| Assigned task |
Could you copy, word for word, only the lines from the one containing "Ru 2.236 1.547 14.193" through the last line of the records below, both included?

Top of Data listing

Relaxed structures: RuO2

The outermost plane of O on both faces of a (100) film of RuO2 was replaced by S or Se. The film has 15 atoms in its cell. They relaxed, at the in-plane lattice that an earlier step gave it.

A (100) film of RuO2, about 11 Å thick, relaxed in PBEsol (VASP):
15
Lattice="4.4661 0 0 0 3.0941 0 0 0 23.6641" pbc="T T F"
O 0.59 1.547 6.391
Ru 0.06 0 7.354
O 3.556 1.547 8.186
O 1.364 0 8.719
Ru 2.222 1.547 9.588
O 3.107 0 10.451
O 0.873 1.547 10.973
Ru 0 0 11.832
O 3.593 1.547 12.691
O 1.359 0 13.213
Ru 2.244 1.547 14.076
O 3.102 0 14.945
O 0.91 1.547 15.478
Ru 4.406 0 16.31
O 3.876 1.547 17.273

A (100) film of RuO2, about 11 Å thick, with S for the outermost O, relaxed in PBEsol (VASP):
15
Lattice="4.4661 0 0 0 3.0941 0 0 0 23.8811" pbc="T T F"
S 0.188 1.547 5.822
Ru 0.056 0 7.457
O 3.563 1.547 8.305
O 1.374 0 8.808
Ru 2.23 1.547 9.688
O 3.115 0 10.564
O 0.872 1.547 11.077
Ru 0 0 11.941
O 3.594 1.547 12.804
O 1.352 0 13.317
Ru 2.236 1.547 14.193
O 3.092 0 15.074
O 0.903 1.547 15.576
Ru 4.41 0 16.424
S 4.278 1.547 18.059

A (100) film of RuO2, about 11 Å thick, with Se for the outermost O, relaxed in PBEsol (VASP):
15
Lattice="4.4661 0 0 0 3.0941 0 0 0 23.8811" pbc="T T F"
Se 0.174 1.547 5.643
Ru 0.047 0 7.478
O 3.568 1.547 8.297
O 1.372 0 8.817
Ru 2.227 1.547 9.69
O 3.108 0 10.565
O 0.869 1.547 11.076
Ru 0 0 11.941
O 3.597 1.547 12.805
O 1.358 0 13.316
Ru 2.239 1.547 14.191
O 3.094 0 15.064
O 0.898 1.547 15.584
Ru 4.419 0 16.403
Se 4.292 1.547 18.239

Bottom of Data listing

| Task answer |
Ru 2.236 1.547 14.193
O 3.092 0 15.074
O 0.903 1.547 15.576
Ru 4.41 0 16.424
S 4.278 1.547 18.059

A (100) film of RuO2, about 11 Å thick, with Se for the outermost O, relaxed in PBEsol (VASP):
15
Lattice="4.4661 0 0 0 3.0941 0 0 0 23.8811" pbc="T T F"
Se 0.174 1.547 5.643
Ru 0.047 0 7.478
O 3.568 1.547 8.297
O 1.372 0 8.817
Ru 2.227 1.547 9.69
O 3.108 0 10.565
O 0.869 1.547 11.076
Ru 0 0 11.941
O 3.597 1.547 12.805
O 1.358 0 13.316
Ru 2.239 1.547 14.191
O 3.094 0 15.064
O 0.898 1.547 15.584
Ru 4.419 0 16.403
Se 4.292 1.547 18.239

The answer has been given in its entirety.